Remove first portion of string

I have a script which currently uses a file containing a list of directories as an argument. The file is read in to an array, and then the array is iterated in a for loop.
What I would like to do is cut off the first few directories of the directory path (they won't exist on the server where the items are being copied).

Here is an example:
On local server:
/usr/local/logs/serverlogdir

On remote server:
/logs/serverlogdir <- note that the /usr/local is removed

Is there any easy way to do this?

See if this works for you:

echo /usr/local/logs/serverlogdir | sed 's#.*\(/.*/\)#\1#'

Haha, you know, immediately after posting it I remembered that sed exists. Its been a many-cup-of-coffee type of morning. Thanks for answering!
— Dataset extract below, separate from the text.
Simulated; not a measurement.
{"material": "TiSi₂ on AlAs(001)", "family": "semiconductors under one contact", "design": {"semiconductor": "AlAs", "face": "(001)", "contact": "TiSi2"}, "name": "TiSi₂ on AlAs(001)", "semiconductor": "AlAs", "semiconductor_face": "(001)", "contact": "TiSi2", "contact_structure": "C54", "contact_space_group": "Fddd", "spin": "none, so any magnetic order is left out", "terminating_element": null, "segregated_element": null, "method": "Periodic cells of alternating semiconductor and contact, each with two interfaces and its own orientation of the contact, which takes the strain. The learned potential PET-MAD chose each cell's endings and arrangement. Our DFT code then relaxed all but the semiconductor's middle in r²SCAN (PAW, 480 eV). A barrier joins r²SCAN's Fermi level to the bulk's HSE06 band edges through the electrostatic potential in that middle, with spin–orbit coupling in the valence edge. It and the interface energy are means of the cell's two interfaces. The interface energy is against the bulk semiconductor and the strained contact, whose strain energy is the learned potential's, at the chemical potentials given, which are in the middle of any range that is left free, and against the pure element for any added atoms. That with no reservoir has each cell at the potentials that favour it least, of those that the two crystals allow. A relaxation has settled once its forces are under 0.12 eV/Å and the next step promises under 0.03 eV, or once they are under 0.35 eV/Å and two steps have gained under 0.03 eV.", "check_against_measurements": {"summary": "The calculated electron barriers were compared with 84 published values, for cleanly laid metals and a few silicides on 16 semiconductors, and their difference between two semiconductors under one contact was 0.42 eV off (root mean square), or 0.38 eV without two partly finished cases. Diamond, SiC, GaN and ZnO were then set aside, as their barriers had been 0.6 to 1.2 eV off in separate checks of changing the contact, and on the other eleven it was 0.30 eV off, against 0.58 eV for predicting none, with barriers that were 0.16 eV too low on average, and nearly 0.4 eV on ZnS, ZnTe and CdTe. The difference between two contacts on one III–V crystal was worse than predicting none, and so was that between two nitrides or other such compounds on Si or Ge. On Ge, counting a later comparison, six of the seven contacts that were calculated under 0.35 eV measure 0.49 to 0.60. The ordered alloys, InAs, GaSb, AlSb, AlP, BP, BAs, BeTe, CdSe, the polar faces of CdS, compound contacts on any of these but Si and Ge, hole barriers, interface energies and the effect of changing the face are unchecked.", "properties": {"electron barrier": {"bar": "missed, with an error in a change of 0.42 eV, against a bar of 0.40 and 1.50 for predicting no change, once two partly finished cases are counted", "least_change_taken_as_resolved": "0.45 eV"}}, "failed": {"a barrier's change between two contacts on one III–V crystal": "an error in a change of 0.22 eV, against a bar of 0.40 and 0.17 for predicting no change", "a barrier's change between two nitrides or other such compounds on Si or Ge": "an error in a change of 0.36 eV, against a bar of 0.40 and 0.26 for predicting no change"}}, "notes": ["arsenic's chemical potential is against its layers as r²SCAN relaxed them, which lie much further apart than in grey arsenic", "every interface is clean and at 0 K; the search lets the outer 3 to 4 Å of each crystal mix, which for a reactive metal can take up most or all of the contact, as that may be only 11 Å thick", "the search is short and can miss the lowest arrangement, and the barriers have no image lowering or band bending", "the k-mesh is shifted to leave out the zone's centre, so states at a band's very edge aren't sampled; a negative barrier means that the Fermi level lies in the band, and its size is rough", "VASP supplied the band edges' small steps from the k-mesh to the true extrema, and the spin–orbit shift"], "caution": "Some of these results are doubtful; see the notes after them.", "electron_barrier_eV": 0.76, "hole_barrier_eV": 1.23, "hse06_band_gap_eV": 1.99, "interface_energy_J_per_m2": 1.51, "interface_energy_with_no_reservoir_J_per_m2": 1.95, "values_are": "means over the cells", "cells_without_a_result": 0, "barrier_standard_error_eV": 0.09, "barrier_standard_error_is": "from the difference between a cell's two interfaces", "chemical_potentials_against_the_elements_eV": {"Al": -0.63, "As": -0.63, "Ti": -0.79, "Si": -0.4}, "cells": [{"contact_face": "(001)", "contact_strains_percent": [1.2, -2.9], "area_angstrom2": 96.7, "formula": "Al49As54Si69Ti36", "electron_barrier_eV": 0.73, "hole_barrier_eV": 1.26, "interface_energy_J_per_m2": 1.6, "k_mesh": [4, 2, 1], "largest_force_eV_per_angstrom": 0.094, "relaxation_settled": true, "thickest_mixed_layer_angstrom": 0.2, "contact_atoms": 105, "contact_atoms_over_3.6_angstrom_from_the_semiconductors": 76, "structure_from_the_learned_potential": {"lattice_angstrom": [[-8.028, 0.0, 0.0], [-4.014, -12.041, 0.0], [0.027, -3.141, 39.993]], "species": ["Si", "Si", "Ti", "Si", "Ti", "Ti", "Si", "Si", "Si", "Si", "Ti", "Si", "Si", "Si", "Ti", "Si", "Si", "Si", "Si", "Si", "Si", "Si", "Si", "Ti", "Si", "Si", "Ti", "Ti", "Ti", "Ti", "Al", "As", "Ti", "As", "As", "As", "As", "As", "Al", "Al", "Al", "Al", "Al", "Al", "As", "As", "As", "As", "As", "As", "Al", "Al", "Al", "Al", "Al", "Al", "As", "As", "As", "As", "As", "As", "Al", "Al", "Al", "Al", "Al", "Al", "As", "As", "As", "As", "As", "As", "Al", "Al", "Al", "Al", "Al", "Al", "As", "As", "As", "As", "As", "As", "Al", "Al", "Al", "Al", "Al", "Al", "As", "As", "As", "As", "As", "As", "Al", "Al", "Al", "Al", "Al", "Al", "As", "As", "As", "As", "As", "As", "Al", "Al", "Al", "Al", "Al", "Al", "As", "As", "As", "As", "As", "As", "Al", "Al", "Al", "Al", "Al", "Al", "As", "As", "As", "As", "As", "As", "Ti", "Ti", "Si", "Si", "Ti", "Ti", "Ti", "Si", "Si", "Si", "Si", "Si", "Si", "Si", "Ti", "Ti", "Ti", "Ti", "Si", "Si", "Ti", "Si", "Si", "Si", "Si", "Si", "Si", "Si", "Si", "Si", "Si", "Si", "Si", "Si", "Si", "Si", "Si", "Si", "Si", "Ti", "Ti", "Ti", "Ti", "Ti", "Ti", "Ti", "Ti", "Ti", "Ti", "Si", "Si", "Si", "Si", "Si", "Si", "Si", "Si", "Si", "Si", "Si", "Si", "Si", "Si", "Si", "Si", "Si", "Si", "Si", "Si", "Ti", "Ti", "Ti", "Ti", "Ti"], "cartesian_positions_angstrom": [[-2.702, -6.057, -16.01], [-5.377, -6.128, -16.008], [-4.046, -3.694, -16.004], [-6.751, -3.637, -15.965], [-4.034, -8.501, -15.97], [-8.057, -6.1, -15.974], [-5.375, -10.934, -15.932], [-2.709, -1.259, -15.934], [-1.341, -3.746, -15.953], [-10.701, -10.875, -15.916], [-8.059, -1.281, -15.938], [-9.379, -8.532, -15.932], [-5.401, -1.32, -15.914], [-6.722, -8.464, -15.925], [-8.046, -10.911, -15.928], [-5.506, -3.742, -13.917], [-9.508, -6.116, -13.878], [-6.607, -6.126, -13.878], [-2.591, -3.697, -13.886], [-10.643, -8.474, -13.86], [-5.451, -8.505, -13.852], [-1.464, -1.3, -13.826], [-6.616, -10.88, -13.803], [-4.043, -6.062, -13.828], [-9.369, -10.866, -13.773], [-6.73, -1.293, -13.762], [-4.008, -10.881, -13.742], [-4.07, -1.352, -13.736], [-8.05, -8.421, -13.634], [-8.059, -3.773, -13.633], [-4.092, -3.918, -11.919], [-8.039, -6.022, -11.704], [-6.077, -0.009, -11.649], [-8.116, -10.035, -11.504], [-7.929, -2.105, -11.494], [-3.97, -10.154, -11.331], [-4.023, -6.226, -11.246], [-4.018, -1.658, -11.109], [-9.942, -6.014, -10.036], [-6.066, -10.088, -10.025], [-6.135, -6.099, -10.034], [-1.859, -1.922, -9.928], [-10.035, -9.858, -9.911], [-6.087, -2.139, -9.808], [-1.963, -4.003, -8.589], [-6.081, -8.077, -8.574], [-10.068, -12.007, -8.568], [-5.993, -12.003, -8.498], [-6.043, -4.147, -8.483], [-10.001, -7.931, -8.473], [-4.057, -8.006, -7.138], [-4.018, -0.023, -7.128], [-3.975, -4.034, -7.128], [-4.013, -11.994, -7.078], [-8.05, -4.017, -7.071], [-8.006, -8.05, -7.06], [-8.027, -6.028, -5.669], [-8.024, -1.988, -5.688], [-4.014, -6.022, -5.692], [-4.016, -2.025, -5.705], [-8.032, -10.071, -5.681], [-4.011, -9.994, -5.682], [-6.021, -10.034, -4.257], [-6.021, -6.021, -4.257], [-10.034, -10.034, -4.257], [-2.007, -6.021, -4.257], [-2.007, -2.007, -4.257], [-6.021, -2.007, -4.257], [-6.021, -8.028, -2.838], [-6.021, -4.014, -2.838], [-10.034, -8.028, -2.838], [-2.007, -4.014, -2.838], [-2.007, 0.0, -2.838], [-6.021, 0.0, -2.838], [-4.014, -12.041, -1.419], [-4.014, -8.028, -1.419], [-8.028, -12.041, -1.419], [-8.028, -8.028, -1.419], [-8.028, -4.014, -1.419], [-4.014, -4.014, -1.419], [-4.014, -10.034, 0.0], [-4.014, -6.021, 0.0], [-8.028, -10.034, 0.0], [-8.028, -6.021, 0.0], [-8.028, -2.007, 0.0], [-4.014, -2.007, 0.0], [-6.021, -2.007, 1.419], [-10.034, -10.034, 1.419], [-2.007, -2.007, 1.419], [-6.021, -10.034, 1.419], [-6.021, -6.021, 1.419], [-2.007, -6.021, 1.419], [-10.034, -12.041, 2.838], [-10.034, -8.028, 2.838], [-6.021, -12.041, 2.838], [-6.021, -8.028, 2.838], [-6.021, -4.014, 2.838], [-2.007, -4.014, 2.838], [-4.014, -4.014, 4.257], [-8.028, -12.041, 4.257], [-8.028, -4.014, 4.257], [-4.014,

I know it'll work

Or if your array is called A, you could try this:

for i in "${A[@]#/usr/local}"
do
  echo "$i"
done

 
echo "/usr/local/logs/serverlogdir" | sed 's!.*\/local!!'
echo "/usr/local/logs/serverlogdir" | awk -F"/" '{ $1=$2=$3=""; }1' OFS="/"

Althoguh awk produces excess "/" infront of the output , it should not cause any issue to functionality.

Here is another way to do this in ksh:

var="/usr/local/logs/serverlogdir"; echo ${var#/*[a-z]/*[a-z]/}